- **Work request**
Please return every line of the records below that holds the word "strontium".

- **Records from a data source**

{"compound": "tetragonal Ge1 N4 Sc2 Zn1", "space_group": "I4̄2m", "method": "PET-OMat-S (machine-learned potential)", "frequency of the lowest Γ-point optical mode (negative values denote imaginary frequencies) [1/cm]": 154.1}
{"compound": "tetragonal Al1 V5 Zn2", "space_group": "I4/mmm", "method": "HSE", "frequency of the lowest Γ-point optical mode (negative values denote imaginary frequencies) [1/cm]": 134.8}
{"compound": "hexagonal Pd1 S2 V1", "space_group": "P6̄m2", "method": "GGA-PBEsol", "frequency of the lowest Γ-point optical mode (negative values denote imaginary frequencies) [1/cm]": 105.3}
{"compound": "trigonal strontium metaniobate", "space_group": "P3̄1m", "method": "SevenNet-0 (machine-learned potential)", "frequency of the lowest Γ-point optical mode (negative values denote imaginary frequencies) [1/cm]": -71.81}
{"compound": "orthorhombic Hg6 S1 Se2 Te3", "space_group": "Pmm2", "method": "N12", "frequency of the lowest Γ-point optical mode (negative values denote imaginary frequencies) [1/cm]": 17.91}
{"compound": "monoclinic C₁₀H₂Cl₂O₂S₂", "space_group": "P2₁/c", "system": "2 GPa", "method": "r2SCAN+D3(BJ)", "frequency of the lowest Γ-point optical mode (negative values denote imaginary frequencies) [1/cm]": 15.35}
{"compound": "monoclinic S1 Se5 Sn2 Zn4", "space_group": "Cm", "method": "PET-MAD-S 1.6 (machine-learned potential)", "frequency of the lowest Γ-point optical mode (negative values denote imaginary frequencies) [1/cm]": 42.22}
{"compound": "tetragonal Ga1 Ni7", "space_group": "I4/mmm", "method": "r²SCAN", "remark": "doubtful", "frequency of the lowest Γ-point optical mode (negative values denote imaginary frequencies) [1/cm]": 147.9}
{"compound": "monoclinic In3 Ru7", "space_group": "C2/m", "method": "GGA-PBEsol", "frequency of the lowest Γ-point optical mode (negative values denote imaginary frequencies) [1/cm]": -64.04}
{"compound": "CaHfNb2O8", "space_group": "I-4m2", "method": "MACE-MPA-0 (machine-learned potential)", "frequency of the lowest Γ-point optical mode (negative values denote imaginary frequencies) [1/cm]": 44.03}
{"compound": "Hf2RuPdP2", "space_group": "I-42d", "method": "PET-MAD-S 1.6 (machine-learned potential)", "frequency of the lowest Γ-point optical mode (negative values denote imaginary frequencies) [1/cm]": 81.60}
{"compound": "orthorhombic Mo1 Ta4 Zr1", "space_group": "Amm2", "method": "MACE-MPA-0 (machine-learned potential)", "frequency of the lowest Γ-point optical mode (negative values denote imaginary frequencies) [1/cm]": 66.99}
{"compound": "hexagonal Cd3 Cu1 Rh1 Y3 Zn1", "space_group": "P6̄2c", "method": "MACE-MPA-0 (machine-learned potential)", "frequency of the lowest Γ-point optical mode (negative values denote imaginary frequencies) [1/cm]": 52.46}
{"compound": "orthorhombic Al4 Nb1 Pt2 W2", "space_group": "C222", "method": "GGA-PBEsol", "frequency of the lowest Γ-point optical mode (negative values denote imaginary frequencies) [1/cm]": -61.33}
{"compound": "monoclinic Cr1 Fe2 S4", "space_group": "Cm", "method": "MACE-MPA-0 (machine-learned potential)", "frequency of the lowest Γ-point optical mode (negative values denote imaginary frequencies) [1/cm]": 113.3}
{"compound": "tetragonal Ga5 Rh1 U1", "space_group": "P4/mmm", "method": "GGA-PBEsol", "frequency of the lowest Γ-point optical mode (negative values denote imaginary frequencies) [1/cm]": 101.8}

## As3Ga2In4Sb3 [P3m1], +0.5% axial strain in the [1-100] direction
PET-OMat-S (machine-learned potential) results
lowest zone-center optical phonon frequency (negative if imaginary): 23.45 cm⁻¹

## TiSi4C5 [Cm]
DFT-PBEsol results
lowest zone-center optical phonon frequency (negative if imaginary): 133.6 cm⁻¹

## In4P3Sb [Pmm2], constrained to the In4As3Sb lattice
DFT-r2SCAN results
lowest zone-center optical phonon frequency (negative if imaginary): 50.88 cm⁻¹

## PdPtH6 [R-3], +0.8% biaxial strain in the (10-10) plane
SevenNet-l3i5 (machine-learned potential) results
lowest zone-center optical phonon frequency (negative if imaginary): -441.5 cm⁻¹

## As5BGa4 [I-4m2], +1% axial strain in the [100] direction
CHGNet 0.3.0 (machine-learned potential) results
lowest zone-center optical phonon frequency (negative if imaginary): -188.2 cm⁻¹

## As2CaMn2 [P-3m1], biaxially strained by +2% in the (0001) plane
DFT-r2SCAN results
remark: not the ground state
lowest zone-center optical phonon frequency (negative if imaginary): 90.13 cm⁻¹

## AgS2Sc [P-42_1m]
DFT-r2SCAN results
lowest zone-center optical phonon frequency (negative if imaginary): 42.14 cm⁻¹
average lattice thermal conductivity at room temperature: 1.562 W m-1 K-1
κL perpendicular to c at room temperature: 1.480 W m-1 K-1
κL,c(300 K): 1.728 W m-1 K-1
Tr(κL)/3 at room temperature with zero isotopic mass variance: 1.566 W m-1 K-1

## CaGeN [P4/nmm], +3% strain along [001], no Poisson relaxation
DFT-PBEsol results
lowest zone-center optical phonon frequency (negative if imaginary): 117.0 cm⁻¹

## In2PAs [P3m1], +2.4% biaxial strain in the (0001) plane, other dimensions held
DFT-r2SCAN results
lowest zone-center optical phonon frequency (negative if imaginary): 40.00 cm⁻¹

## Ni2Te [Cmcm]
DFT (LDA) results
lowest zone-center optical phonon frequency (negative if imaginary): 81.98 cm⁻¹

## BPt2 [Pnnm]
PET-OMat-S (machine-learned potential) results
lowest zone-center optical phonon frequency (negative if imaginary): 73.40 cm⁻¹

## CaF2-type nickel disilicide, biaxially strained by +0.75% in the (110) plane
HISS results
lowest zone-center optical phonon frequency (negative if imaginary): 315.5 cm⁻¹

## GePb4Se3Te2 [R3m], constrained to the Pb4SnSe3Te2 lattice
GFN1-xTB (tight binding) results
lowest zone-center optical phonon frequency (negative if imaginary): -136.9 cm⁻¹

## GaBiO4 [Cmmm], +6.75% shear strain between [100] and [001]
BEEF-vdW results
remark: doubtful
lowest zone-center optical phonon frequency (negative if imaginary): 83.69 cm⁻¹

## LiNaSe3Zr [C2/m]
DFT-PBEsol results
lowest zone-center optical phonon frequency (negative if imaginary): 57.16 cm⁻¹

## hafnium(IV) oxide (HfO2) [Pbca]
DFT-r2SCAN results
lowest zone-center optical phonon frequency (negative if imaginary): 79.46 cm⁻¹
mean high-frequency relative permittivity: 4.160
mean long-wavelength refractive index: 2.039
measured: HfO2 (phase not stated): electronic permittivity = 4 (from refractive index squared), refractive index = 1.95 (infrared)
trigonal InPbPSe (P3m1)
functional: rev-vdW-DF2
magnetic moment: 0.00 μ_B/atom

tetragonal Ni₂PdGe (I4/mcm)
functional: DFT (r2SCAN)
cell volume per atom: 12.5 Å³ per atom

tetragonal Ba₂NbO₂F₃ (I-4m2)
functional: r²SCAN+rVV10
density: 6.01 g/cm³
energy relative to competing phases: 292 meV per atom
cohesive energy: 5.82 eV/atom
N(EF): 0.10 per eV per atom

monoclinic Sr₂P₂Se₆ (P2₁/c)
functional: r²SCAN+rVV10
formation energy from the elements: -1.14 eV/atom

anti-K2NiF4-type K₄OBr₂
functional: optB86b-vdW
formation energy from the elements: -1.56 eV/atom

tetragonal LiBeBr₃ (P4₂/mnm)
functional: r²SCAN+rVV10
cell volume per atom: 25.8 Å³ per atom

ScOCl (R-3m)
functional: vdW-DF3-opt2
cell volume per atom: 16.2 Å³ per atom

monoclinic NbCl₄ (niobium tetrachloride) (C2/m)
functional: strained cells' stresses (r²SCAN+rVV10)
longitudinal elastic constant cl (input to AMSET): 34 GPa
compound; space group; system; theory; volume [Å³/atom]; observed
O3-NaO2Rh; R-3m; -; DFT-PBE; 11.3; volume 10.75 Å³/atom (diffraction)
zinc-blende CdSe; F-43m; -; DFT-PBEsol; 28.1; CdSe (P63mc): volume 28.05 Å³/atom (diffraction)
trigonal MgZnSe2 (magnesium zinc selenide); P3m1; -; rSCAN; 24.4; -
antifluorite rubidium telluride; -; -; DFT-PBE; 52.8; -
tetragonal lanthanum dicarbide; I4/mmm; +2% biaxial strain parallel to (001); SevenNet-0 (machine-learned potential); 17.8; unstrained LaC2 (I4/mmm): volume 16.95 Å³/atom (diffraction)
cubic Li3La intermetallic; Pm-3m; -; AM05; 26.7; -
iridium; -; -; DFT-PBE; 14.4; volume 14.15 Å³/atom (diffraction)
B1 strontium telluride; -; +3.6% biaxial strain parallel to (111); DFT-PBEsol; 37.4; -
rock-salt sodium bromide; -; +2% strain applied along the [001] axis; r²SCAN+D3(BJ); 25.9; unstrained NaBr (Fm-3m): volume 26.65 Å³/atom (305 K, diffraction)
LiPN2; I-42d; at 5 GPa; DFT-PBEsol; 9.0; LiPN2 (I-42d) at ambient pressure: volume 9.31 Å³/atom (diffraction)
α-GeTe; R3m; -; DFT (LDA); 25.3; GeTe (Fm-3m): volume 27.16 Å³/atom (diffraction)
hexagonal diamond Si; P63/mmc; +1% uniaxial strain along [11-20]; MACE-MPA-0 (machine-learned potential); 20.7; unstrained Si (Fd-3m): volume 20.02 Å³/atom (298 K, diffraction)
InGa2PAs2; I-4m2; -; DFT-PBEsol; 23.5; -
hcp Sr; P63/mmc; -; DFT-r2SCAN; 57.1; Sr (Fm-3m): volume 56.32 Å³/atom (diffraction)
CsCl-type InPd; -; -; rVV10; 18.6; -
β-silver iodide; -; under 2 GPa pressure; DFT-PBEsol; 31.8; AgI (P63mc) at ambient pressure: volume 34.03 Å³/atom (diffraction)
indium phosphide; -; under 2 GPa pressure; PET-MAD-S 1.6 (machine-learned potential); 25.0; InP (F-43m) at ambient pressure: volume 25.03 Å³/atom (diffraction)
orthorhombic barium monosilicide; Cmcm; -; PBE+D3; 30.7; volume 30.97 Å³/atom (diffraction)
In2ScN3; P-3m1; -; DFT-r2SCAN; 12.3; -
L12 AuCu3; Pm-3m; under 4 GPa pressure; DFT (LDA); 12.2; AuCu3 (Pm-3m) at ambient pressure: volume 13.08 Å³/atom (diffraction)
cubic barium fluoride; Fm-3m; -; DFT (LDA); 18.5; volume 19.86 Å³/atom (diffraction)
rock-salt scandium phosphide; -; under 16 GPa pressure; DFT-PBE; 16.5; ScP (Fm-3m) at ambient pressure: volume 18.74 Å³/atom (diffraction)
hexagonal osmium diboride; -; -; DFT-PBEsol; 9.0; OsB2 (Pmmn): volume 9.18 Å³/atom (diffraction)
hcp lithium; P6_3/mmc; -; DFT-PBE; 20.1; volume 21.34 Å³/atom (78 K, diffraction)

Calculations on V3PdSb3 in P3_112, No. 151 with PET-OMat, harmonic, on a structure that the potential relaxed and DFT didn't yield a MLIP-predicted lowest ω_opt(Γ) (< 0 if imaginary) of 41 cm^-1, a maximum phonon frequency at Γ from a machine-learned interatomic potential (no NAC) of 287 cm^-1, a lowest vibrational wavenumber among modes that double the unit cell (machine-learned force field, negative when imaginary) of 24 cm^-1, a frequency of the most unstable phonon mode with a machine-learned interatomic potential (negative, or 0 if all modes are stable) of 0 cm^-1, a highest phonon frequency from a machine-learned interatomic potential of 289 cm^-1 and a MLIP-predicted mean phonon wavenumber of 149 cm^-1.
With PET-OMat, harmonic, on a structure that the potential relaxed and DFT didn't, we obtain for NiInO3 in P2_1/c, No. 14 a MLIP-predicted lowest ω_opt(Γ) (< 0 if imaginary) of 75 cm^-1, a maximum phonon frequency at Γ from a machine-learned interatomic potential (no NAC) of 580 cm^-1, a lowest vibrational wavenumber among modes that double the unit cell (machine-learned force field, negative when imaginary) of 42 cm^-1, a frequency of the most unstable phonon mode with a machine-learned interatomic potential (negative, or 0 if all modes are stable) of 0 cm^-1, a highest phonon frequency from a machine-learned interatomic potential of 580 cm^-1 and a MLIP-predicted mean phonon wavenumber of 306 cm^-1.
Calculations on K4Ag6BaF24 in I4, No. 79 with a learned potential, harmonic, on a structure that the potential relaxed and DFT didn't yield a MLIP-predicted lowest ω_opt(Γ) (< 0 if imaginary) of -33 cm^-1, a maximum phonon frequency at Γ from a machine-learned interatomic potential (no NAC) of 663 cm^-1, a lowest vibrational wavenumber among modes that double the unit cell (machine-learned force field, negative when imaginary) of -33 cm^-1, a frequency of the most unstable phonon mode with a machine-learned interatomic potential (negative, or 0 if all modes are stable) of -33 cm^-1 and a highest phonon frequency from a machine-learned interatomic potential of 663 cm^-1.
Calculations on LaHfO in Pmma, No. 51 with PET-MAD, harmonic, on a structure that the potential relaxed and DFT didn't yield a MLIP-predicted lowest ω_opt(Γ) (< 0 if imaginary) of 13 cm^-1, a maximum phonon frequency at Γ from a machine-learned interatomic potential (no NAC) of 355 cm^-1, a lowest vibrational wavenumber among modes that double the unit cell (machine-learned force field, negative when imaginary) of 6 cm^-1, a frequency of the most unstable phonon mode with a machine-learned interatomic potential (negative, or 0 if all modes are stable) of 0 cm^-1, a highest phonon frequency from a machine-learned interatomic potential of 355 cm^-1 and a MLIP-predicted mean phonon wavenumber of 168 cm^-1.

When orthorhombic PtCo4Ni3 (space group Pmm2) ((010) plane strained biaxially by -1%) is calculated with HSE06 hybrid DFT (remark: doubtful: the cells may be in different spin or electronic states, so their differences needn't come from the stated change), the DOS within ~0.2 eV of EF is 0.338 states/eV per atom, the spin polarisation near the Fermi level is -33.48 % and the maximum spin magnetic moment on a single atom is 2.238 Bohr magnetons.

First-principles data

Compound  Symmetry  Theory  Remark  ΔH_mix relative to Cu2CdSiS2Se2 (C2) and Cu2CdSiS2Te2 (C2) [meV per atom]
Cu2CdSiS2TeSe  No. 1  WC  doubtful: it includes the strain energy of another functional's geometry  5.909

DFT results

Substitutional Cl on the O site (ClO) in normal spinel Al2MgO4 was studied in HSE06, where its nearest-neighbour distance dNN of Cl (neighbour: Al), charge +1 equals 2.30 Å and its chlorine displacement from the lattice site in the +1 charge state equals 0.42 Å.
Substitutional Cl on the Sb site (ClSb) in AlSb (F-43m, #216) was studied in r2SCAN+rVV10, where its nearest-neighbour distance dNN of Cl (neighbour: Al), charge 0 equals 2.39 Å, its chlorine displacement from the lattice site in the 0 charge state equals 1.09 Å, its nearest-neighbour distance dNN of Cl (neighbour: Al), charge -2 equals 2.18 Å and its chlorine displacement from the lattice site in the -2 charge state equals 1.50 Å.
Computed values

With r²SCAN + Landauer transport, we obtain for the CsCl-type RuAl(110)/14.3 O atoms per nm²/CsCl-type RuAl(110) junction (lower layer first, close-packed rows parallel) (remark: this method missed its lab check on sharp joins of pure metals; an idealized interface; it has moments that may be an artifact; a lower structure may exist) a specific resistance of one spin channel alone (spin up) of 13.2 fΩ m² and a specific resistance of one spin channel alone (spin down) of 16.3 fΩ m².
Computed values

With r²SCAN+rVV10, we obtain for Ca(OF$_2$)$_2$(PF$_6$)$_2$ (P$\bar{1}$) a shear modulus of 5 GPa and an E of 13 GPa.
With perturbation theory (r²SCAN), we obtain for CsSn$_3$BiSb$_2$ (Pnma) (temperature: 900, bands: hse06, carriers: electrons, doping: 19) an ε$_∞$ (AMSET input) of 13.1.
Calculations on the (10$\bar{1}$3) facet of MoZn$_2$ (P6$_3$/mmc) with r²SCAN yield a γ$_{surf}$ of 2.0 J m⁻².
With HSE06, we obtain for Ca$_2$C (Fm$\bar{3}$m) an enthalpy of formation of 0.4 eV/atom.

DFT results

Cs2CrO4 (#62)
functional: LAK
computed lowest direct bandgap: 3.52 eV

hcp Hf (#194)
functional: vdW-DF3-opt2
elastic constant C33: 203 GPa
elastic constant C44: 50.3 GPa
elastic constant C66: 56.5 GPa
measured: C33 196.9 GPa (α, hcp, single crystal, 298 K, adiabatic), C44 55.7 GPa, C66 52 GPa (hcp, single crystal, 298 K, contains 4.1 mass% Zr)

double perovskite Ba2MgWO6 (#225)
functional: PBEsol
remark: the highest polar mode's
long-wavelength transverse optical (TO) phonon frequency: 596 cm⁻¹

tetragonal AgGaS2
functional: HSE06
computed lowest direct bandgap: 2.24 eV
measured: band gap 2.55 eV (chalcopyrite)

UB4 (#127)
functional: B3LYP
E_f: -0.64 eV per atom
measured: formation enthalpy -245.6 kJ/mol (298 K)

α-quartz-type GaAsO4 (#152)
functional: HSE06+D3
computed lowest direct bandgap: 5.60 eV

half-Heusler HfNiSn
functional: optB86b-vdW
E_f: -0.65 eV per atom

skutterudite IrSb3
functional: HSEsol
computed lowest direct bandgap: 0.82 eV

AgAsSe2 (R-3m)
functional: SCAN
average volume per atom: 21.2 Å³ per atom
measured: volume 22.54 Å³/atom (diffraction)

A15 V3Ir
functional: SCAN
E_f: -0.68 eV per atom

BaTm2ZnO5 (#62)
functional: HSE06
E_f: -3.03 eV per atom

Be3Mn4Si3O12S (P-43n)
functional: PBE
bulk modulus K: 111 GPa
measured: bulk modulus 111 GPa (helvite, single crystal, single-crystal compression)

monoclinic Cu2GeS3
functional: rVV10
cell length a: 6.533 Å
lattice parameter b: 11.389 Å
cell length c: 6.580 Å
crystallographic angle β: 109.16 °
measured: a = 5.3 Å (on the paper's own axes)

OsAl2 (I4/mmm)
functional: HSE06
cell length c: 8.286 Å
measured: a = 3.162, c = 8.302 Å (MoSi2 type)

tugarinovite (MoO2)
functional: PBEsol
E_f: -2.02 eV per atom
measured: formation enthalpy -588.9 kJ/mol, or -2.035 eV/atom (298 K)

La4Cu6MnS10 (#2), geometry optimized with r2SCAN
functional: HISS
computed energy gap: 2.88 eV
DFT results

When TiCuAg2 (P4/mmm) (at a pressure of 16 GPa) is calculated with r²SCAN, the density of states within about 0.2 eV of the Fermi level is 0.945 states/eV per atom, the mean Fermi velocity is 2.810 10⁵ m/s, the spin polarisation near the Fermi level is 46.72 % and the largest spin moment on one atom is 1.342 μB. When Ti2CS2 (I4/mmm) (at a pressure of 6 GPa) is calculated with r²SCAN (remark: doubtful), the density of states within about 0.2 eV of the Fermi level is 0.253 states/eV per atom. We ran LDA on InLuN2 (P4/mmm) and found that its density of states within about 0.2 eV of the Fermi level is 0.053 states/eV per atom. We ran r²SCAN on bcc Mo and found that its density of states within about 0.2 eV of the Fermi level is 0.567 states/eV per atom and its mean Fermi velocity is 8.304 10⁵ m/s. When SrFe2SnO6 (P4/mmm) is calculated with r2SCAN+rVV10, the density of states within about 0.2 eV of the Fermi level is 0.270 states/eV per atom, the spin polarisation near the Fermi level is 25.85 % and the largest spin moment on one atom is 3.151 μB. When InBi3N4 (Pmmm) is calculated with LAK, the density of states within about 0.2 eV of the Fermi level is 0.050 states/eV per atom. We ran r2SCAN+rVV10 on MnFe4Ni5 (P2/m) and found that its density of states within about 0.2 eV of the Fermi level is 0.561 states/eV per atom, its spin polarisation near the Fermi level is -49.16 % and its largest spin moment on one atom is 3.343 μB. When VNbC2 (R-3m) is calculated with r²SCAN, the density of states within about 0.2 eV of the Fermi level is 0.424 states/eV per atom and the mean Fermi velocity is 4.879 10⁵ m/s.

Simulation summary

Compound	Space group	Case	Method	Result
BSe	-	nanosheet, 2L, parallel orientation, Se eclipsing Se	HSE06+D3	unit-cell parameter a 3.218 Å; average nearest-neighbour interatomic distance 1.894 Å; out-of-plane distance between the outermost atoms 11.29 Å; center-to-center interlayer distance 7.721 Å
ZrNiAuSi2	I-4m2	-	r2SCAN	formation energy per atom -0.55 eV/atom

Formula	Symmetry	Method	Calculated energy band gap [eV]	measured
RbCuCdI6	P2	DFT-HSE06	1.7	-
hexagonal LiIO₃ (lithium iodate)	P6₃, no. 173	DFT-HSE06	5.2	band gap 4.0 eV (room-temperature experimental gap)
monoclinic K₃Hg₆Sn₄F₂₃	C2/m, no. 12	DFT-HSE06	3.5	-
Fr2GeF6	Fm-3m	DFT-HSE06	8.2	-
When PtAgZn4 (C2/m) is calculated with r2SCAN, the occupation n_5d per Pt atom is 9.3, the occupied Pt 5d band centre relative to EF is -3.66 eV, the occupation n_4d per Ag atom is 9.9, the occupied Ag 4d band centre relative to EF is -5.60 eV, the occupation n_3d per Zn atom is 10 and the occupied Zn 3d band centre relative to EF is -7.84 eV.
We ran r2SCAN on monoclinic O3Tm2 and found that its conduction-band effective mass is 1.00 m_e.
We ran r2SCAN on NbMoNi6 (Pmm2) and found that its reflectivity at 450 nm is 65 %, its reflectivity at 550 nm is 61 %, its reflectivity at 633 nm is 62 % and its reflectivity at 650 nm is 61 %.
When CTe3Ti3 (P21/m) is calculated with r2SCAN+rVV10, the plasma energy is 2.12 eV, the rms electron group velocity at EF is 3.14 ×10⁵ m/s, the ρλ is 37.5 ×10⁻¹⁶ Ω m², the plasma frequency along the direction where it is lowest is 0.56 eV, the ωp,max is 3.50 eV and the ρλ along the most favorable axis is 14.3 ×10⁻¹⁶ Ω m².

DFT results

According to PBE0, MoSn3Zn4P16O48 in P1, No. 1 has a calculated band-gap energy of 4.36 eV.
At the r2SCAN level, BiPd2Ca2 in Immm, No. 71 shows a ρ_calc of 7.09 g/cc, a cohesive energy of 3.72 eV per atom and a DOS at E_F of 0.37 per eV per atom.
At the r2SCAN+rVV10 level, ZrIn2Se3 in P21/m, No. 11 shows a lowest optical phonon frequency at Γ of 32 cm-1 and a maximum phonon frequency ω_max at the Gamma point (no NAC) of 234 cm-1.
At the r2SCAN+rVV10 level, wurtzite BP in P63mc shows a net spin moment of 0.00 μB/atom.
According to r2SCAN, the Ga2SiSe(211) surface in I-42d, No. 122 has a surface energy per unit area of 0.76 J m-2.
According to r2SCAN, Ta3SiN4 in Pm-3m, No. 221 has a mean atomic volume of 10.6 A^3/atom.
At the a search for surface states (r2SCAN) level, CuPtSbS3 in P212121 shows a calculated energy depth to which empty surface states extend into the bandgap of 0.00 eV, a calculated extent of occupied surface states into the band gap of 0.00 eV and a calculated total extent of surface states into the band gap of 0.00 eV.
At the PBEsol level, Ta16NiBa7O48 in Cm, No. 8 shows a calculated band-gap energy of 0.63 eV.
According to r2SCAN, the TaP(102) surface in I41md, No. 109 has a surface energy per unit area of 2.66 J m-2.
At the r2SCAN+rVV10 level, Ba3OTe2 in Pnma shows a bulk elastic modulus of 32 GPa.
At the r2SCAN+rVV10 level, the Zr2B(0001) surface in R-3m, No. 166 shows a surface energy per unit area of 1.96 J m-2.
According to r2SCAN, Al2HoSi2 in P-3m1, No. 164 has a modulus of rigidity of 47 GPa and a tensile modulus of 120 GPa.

- **Solution for this task**
{"compound": "trigonal strontium metaniobate", "space_group": "P3̄1m", "method": "SevenNet-0 (machine-learned potential)", "frequency of the lowest Γ-point optical mode (negative values denote imaginary frequencies) [1/cm]": -71.81}
B1 strontium telluride; -; +3.6% biaxial strain parallel to (111); DFT-PBEsol; 37.4; -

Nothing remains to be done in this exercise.